TASK ITEM:
Using the Amended ESPP excerpt, answer each item briefly.
(a) What effect do the administrator's decisions have?
(b) On which day must an employee be employed by the Company or a covered subsidiary to be eligible?
(c) How many hours per week must an employee's customary employment exceed, absent a change by the Plan Administrator?

DOCUMENT SEGMENT:
# # # # #

Administration. The Amended ESPP will be administered by our Board, the Compensation Committee or any Company group or executive officer designated by our Board or the Compensation Committee as responsible for administering all or a portion of the Amended ESPP, except for those items expressly reserved to our Board or the Compensation Committee (as applicable, the “Plan Administrator”). Subject to the provisions of the Amended ESPP, the administrator of the Amended ESPP has the authority and discretion to interpret the Amended ESPP and adopt rules and regulations as it deems necessary to administer the Amended ESPP, and its decisions are conclusive and binding.

Eligibility. Employees are eligible to participate in the Amended ESPP if they meet the following criteria:

The employee is employed by the Company, one of its domestic subsidiaries or any other subsidiary designated by our Board or the Compensation Committee, on the first day of an offering period;

AVANTAX, INC. | 2023 Proxy Statement50

The employee does not, immediately after purchasing Common Stock pursuant to the Amended ESPP, own stock constituting 5% or more of the total combined voting power or value of all classes of stock of the Company or any subsidiary; and

The employee’s customary employment is for more than 20 hours per week, except that the Plan Administrator has the authority to decrease this minimum requirement or impose additional eligibility requirements for future offerings consistent with IRC Section 423.

# # # # #

MATERIAL PROVIDED:
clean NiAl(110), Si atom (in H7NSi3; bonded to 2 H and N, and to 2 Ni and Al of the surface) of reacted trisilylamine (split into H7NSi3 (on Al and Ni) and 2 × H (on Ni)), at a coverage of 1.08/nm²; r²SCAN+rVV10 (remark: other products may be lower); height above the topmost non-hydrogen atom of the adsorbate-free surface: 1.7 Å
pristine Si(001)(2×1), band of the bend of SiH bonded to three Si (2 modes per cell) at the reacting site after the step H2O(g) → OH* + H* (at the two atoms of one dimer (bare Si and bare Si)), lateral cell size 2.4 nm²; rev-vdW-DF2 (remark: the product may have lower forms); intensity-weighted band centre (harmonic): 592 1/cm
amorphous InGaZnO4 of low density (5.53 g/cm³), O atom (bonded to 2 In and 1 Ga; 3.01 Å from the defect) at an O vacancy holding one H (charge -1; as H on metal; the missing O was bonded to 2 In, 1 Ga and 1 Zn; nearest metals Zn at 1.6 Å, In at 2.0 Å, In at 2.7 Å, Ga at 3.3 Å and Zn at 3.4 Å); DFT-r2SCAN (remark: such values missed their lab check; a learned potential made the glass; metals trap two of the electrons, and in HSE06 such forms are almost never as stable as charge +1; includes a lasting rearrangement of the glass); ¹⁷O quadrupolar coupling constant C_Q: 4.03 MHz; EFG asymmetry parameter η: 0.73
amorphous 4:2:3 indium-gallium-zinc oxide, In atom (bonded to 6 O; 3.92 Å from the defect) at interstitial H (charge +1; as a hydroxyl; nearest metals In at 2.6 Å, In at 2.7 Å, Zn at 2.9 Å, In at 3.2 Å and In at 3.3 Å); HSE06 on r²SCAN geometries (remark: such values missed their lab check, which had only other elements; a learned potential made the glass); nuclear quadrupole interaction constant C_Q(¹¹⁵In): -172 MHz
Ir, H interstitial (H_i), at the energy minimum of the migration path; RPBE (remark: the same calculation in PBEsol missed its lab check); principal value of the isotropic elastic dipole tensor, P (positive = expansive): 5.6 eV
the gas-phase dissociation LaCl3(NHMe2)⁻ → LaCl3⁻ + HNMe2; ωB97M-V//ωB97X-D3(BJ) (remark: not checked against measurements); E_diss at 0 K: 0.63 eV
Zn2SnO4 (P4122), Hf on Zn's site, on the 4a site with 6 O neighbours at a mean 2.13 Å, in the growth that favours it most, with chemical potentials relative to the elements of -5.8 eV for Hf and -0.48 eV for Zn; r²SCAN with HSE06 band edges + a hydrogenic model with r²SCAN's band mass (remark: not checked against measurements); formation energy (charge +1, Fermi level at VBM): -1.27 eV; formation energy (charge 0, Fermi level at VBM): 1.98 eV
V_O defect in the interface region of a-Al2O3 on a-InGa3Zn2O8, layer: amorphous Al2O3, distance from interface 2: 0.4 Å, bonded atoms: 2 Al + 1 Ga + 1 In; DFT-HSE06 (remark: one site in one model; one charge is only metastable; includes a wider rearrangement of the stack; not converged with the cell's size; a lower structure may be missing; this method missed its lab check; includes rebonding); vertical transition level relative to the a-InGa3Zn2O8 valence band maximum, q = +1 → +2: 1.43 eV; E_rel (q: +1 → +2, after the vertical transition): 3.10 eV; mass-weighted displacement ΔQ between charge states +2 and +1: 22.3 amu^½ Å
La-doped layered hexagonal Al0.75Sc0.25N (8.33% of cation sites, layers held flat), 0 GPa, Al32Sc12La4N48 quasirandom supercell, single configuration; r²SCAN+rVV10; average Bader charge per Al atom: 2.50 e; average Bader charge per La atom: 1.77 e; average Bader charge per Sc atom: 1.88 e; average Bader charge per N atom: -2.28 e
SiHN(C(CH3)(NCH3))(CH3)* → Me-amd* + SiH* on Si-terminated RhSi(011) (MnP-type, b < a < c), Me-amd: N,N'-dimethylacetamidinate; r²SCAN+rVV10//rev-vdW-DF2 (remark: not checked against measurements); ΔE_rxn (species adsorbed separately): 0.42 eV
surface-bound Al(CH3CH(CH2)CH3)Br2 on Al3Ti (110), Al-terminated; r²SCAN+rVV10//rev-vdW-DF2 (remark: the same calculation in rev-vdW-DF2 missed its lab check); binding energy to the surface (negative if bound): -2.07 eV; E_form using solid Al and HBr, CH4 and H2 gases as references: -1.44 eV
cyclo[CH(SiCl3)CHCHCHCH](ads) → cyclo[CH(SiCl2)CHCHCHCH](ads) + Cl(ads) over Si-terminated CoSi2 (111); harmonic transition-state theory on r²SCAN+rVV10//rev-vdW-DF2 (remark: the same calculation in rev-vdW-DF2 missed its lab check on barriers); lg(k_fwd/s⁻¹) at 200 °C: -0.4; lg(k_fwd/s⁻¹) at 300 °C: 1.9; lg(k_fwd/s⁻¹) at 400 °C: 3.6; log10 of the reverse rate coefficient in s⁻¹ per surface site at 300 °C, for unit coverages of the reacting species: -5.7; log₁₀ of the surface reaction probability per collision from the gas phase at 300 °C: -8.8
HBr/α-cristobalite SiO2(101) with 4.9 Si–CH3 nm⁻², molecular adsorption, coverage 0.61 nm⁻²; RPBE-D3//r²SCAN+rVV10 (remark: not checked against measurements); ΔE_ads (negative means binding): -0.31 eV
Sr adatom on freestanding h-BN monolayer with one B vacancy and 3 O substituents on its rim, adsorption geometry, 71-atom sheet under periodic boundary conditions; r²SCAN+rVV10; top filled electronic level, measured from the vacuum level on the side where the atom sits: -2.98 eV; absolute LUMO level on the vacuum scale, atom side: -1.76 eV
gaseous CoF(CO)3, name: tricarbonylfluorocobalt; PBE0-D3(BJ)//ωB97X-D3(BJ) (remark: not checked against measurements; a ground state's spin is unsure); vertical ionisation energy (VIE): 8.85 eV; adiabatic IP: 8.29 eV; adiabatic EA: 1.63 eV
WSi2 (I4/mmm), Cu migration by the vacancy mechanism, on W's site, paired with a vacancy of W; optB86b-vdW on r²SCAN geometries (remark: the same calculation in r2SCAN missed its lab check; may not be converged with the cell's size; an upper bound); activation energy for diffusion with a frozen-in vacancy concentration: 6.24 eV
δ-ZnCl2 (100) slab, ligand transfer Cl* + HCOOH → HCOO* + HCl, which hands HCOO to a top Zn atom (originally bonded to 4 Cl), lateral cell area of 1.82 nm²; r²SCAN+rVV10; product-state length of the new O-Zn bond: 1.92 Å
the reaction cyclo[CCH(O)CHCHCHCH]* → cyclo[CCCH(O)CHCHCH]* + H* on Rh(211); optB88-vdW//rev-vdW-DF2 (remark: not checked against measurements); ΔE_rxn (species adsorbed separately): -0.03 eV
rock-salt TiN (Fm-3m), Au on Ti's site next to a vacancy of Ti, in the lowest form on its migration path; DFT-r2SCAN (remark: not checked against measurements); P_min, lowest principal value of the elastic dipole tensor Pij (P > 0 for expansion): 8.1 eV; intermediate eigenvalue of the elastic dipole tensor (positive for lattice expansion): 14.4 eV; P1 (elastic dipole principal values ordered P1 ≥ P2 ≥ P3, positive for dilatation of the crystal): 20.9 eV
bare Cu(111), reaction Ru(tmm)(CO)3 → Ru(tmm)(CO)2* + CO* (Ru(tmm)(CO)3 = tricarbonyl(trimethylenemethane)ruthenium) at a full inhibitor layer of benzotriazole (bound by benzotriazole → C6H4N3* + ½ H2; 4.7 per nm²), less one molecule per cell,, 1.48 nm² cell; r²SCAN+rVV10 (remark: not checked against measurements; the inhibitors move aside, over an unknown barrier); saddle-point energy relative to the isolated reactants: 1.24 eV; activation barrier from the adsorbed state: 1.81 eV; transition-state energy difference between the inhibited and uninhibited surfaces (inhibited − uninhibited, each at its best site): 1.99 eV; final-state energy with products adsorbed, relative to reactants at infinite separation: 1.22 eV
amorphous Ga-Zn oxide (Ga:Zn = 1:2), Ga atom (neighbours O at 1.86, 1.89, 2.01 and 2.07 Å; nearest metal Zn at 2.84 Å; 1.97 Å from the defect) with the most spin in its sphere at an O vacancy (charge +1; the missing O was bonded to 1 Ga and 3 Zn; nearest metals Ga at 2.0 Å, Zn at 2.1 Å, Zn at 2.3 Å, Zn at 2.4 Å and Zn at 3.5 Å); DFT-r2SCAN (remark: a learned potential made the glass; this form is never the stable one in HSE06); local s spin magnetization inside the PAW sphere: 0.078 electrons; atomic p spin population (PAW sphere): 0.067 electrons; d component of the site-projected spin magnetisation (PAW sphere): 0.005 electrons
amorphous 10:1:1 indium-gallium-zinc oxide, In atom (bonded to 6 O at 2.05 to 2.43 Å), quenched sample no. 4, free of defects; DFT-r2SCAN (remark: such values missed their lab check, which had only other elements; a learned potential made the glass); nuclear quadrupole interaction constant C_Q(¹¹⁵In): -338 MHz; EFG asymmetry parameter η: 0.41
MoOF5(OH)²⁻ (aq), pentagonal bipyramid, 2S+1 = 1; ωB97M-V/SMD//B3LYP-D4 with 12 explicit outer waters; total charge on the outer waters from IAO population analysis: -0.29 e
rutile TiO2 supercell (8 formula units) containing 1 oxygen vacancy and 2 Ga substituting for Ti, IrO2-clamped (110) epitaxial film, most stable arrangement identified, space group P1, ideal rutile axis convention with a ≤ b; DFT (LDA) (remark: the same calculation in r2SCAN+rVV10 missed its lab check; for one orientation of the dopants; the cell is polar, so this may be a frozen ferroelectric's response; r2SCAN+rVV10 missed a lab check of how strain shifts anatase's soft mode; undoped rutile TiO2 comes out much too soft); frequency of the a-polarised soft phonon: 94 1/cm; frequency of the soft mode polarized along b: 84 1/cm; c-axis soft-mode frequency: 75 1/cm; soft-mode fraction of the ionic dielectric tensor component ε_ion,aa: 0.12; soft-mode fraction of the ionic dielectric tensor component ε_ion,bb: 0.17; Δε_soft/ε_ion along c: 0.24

# # # # #

THE ANSWER:
(a) They are conclusive and binding.
(b) The first day of an offering period.
(c) 20 hours per week.